Hi, folks,
I've just blanked out robots.txt on root directory of my intranet server and
tried ./swishspider again and I get 500 in ..response.
(Internal Error 500
The server encountered an unexpected condition which prevented it from
fulfilling the request.).
I think it's because I'm running swishspider from our internet server which
is outside
the firewall and of course I can't get thru the fireware to our intranet.
I had a feeling there is no way to go around that.
I'll just have to have the swish-e install on our intranet server.
Please let me know if I'm wrong.
Thanks for all the response.
-----Original Message-----
From: Bill Moseley [mailto:moseley@hank.org]

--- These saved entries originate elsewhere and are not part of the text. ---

Simulation summary

PBEsol gives ZrTiSiGe (space group Pm) a formation energy of -0.83 eV/atom.
PBE+D4 gives CuSe (space group P42/mmc) a formation energy of 0.00 eV/atom. Experimentally, CuSe (P63/mmc) has a formation enthalpy of -39.6 kJ/mol (at 298 K, by calorimetry).
LDA predicts that Li5ScN2Te (space group #123) has a formation energy of -0.89 eV/atom.
LDA predicts that ordered Si3.5Ge0.5C3 (space group #44) (remark: doubtful: it includes the strain energy of another functional's geometry) has a formation energy of -0.04 eV/atom.
SevenNet-l3i5 (machine-learned potential) predicts that PdTiGe (space group #129) has a formation energy of -0.50 eV/atom.
MACE-MPA-0 (machine-learned potential) predicts that TaSTe (space group #187) (remark: doubtful: it includes the strain energy of another functional's geometry) has a formation energy of -0.64 eV/atom.
r2SCAN+rVV10 gives SnGe (space group P63/mmc) (remark: doubtful: it includes the strain energy of another functional's geometry) a formation energy of 0.26 eV/atom.
LDA predicts that tetradymite-type Sb2SeTe2 has a formation energy of -0.18 eV/atom.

Sent: Thursday, May 02, 2002 9:51 AM
To: Multiple recipients of list
Subject: [SWISH-E] RE: HTTP Crawler
At 09:27 AM 05/02/02 -0700, Hsiao Ketung Contr 61 CS/SCBN wrote:
>User-Agent: *
>Disallow: /somedirectory/
>Disallow: /somedirectory/
>..
>
>What does robots.txt does and
>what's your suggestion ?
Google is your friend.
http://www.robotstxt.org/wc/robots.html
If you were to use -S prog with spider.pl you can tell it to ignore
robots.txt. But, I'd suggest you try to get -S http method working first
before trying to tackle the -S prog / spider.pl setup with swish.
--
Bill Moseley
mailto:moseley@hank.org
Received on Thu May 2 18:24:10 2002